Arizona has not identified up to 50,000 noncitizens on its voter rolls, nor have counties begun canceling any voter registrations, despite news reports over the weekend suggesting otherwise.
The misleading claims showed up in reports by Fox News and other outlets that mischaracterized a recent legal settlement between Arizona counties and the grassroots organization Strong Communities Foundation of Arizona, known as EZAZ.org.
Sunday’s Fox News story carried the headline “Arizona to begin removing as many as 50K noncitizens from voter rolls following lawsuit.” It said that the settlement led to all counties beginning “the process of verifying and removing noncitizens from their voter rolls, including nearly 50,000 registrants who did not provide proof of U.S. citizenship.”
“The story is wrong,” said Sam Stone, spokesperson for the Maricopa County Recorder’s Office, which led settlement negotiations on behalf of all 15 counties.
What county officials are doing as a result of the settlement, Stone said, is asking the U.S. Department of Homeland Security to provide an additional way for county officials to check voter citizenship.
Counties are not yet sharing voter information with DHS. Maricopa County will not do so unless it can submit the information securely and ensure that the citizenship checks are accurate, Stone said.
The settlement involves a case in which the conservative group America First Legal sued Arizona counties on behalf of EZAZ.org, claiming that election officials were not using all available databases to check voter citizenship, as required by state law. The settlement required counties to send a letter to DHS expressing their intent to submit voter information to get help checking citizenship; reminding the agency of its obligation under federal law to share database information with states; and requesting information about how to submit the voter information, said Merissa Hamilton, founder and chairwoman of EZAZ.org.
Still, Republican leaders such as Kari Lake, the State Department aide and 2024 Arizona Senate candidate, seized on the Fox report to claim that large numbers of noncitizens were voting in Arizona. Lake posted on the social media platform X that “it’s a pyrrhic victory knowing Arizona had to be sued into submission before agreeing to follow the law, & take upwards of 50K illegal voters off its rolls.”
Fox News and Lake did not immediately respond to requests for comment. The Fox News headline still appeared on its website with the same language as of midday Monday.
Election officials in Arizona counties already check a person’s citizenship in multiple ways under state laws that require proof of citizenship to register to vote in state and local elections.
Only a handful of other states have passed such laws requiring proof of citizenship for registering to vote. Federal law requires only that a voter attest to their citizenship — under penalty of perjury — by checking a box on their voter registration form.
President Donald Trump’s recent executive order on elections, as well as the SAVE Act, which passed the U.S. House last week, call for requiring citizenship proof nationwide.
In Arizona, around 49,000 active or inactive voters are eligible to vote only in federal elections because they did not prove their citizenship. Another 200,000 longtime residents will need to verify their citizenship status in the coming months because they were affected by a state error in tracking citizenship that was disclosed last summer.
Stone said most of these voters are likely U.S. citizens who simply haven’t submitted the necessary documents.
There’s no national database of U.S. citizens, so county officials in Arizona currently check driver’s license numbers, birth certificates, immigrant IDs and other documents to verify citizenship. The Department of Homeland Security can verify the citizenship status of potential voters individually, Stone said, but isn’t set up to check large groups of voters at once.
The request from Arizona county officials to the federal agency “is really for the creation of a system that would allow for an accurate comparison between county databases,” Stone said.
Trump’s executive order also called for DHS to share database information with states upon request.
America First Legal’s news release about the settlement between the counties and EZAZ.org did not imply that Arizona had 50,000 noncitizens on its voter rolls.
James Rogers, senior counsel for America First Legal, wrote in the release that the settlement will help recorders “find and remove any aliens on their voter rolls.”
“It will also potentially enfranchise federal-only voters whose citizenship is confirmed,” Rogers wrote, “which would allow them to vote in State and local elections.”

-------

Your tasks.
1. Using the article on Arizona voter rolls, explain in one or two sentences why around 49,000 active or inactive voters in the state can vote only in federal elections, and what federal law asks of voters regarding citizenship.
2. According to the article on Arizona voter rolls, who is the founder and chairwoman of EZAZ.org?

-------

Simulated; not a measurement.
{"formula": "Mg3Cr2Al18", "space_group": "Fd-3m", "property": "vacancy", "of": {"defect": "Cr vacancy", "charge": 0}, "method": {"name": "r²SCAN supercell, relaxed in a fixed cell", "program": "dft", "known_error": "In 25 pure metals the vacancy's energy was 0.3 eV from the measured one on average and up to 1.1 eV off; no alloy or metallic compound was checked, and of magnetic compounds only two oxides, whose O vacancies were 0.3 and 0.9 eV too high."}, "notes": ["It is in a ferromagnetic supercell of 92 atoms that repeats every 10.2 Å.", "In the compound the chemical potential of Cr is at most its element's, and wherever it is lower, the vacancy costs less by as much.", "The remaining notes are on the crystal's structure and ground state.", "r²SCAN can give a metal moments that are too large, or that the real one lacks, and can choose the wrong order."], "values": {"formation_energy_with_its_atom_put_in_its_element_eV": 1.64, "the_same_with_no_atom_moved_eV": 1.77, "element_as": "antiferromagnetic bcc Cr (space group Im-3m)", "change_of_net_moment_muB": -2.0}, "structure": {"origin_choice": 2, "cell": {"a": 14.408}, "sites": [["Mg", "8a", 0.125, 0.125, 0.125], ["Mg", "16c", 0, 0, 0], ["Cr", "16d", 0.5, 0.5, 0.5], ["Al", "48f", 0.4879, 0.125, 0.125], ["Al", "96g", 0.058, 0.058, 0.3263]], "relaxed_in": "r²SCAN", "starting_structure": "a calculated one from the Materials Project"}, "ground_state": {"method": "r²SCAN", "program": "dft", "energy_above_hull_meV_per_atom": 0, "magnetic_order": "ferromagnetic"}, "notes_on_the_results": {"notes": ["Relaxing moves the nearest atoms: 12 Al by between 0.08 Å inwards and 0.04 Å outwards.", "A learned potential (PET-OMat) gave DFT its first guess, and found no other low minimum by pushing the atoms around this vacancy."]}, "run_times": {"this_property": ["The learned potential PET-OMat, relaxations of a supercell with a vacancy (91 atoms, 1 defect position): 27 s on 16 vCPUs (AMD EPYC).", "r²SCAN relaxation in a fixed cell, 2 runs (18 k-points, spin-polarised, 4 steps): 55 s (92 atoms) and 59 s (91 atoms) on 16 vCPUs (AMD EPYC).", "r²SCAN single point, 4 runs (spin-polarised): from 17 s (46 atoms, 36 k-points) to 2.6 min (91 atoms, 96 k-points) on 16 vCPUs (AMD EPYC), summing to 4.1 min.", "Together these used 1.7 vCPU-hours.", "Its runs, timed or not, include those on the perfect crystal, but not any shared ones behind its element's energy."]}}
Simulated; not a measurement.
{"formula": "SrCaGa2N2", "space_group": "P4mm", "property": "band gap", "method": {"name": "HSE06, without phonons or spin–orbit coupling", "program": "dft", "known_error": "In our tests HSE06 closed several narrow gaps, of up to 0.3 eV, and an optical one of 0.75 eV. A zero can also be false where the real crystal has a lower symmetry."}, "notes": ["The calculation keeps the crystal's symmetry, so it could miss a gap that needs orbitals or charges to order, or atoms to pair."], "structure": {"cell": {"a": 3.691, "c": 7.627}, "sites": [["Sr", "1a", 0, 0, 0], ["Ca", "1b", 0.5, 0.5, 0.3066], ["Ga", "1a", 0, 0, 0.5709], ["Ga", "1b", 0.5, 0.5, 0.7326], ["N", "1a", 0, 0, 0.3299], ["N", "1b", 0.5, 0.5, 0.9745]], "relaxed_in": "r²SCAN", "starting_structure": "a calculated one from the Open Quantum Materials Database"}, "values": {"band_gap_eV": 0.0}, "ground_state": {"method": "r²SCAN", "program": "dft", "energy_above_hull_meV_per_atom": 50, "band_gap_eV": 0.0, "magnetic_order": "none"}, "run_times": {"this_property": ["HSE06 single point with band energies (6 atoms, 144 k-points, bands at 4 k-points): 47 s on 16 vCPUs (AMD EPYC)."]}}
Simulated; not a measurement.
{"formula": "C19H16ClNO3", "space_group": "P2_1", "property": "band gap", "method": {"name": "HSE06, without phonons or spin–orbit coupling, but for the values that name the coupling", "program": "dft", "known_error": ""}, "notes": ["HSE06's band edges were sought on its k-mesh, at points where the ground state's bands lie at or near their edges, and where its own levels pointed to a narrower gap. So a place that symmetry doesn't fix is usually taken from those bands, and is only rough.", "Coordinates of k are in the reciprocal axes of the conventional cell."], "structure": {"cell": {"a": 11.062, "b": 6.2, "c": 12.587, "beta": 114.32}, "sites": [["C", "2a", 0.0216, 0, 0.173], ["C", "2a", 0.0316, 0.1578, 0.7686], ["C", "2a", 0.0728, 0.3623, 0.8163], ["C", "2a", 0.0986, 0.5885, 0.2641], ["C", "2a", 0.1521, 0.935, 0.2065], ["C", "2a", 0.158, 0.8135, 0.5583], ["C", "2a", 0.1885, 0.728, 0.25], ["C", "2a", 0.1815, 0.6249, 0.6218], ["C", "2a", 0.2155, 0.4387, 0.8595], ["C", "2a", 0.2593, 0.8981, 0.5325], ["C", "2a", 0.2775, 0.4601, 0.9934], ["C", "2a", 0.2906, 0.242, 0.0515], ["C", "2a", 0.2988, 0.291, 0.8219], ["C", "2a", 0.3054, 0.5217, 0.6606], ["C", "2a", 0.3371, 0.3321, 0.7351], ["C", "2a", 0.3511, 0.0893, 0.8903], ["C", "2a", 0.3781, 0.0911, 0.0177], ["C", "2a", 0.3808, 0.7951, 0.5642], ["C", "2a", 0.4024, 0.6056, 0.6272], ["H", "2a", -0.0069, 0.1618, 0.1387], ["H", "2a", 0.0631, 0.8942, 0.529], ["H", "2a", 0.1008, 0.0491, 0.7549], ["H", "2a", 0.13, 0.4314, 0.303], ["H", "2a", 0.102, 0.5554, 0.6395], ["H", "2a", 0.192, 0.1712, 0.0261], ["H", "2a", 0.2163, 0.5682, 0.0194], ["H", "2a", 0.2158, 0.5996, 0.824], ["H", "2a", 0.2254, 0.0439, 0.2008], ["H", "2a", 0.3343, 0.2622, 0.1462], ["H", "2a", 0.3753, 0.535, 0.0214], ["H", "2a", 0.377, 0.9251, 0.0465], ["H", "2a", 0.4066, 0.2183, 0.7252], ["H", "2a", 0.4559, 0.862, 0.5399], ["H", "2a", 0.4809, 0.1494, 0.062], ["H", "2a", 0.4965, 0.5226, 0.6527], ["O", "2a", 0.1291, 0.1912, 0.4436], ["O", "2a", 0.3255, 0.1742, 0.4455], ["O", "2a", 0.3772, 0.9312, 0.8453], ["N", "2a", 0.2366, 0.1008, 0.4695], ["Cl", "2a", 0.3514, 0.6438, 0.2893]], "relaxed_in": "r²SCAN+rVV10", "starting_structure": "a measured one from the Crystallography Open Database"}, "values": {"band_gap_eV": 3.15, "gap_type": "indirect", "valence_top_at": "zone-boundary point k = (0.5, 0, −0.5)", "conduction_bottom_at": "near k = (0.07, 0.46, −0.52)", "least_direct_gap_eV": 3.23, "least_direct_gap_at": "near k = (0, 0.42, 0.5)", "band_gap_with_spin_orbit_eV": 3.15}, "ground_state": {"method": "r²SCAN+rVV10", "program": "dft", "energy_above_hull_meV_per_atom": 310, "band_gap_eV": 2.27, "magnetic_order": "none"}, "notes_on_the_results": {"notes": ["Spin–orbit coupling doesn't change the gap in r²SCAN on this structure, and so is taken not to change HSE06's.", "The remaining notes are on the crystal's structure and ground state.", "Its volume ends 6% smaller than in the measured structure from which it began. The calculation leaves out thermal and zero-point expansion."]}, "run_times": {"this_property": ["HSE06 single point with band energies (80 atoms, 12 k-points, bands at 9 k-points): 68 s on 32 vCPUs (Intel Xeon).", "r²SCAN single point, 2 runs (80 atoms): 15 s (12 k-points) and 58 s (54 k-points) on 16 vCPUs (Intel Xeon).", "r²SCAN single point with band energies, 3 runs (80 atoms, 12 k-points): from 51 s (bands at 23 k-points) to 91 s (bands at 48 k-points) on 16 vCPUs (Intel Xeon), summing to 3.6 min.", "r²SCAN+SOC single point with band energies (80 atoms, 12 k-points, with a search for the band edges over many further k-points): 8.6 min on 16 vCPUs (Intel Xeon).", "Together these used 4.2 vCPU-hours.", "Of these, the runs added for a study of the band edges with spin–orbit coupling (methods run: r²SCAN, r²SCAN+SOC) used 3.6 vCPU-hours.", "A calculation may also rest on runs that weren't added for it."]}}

-------

Your written answers.
1. These voters did not prove their citizenship, which Arizona's laws require for registering to vote in state and local elections. Federal law requires only that a voter attest to their citizenship, under penalty of perjury, by checking a box on the voter registration form.

2. Merissa Hamilton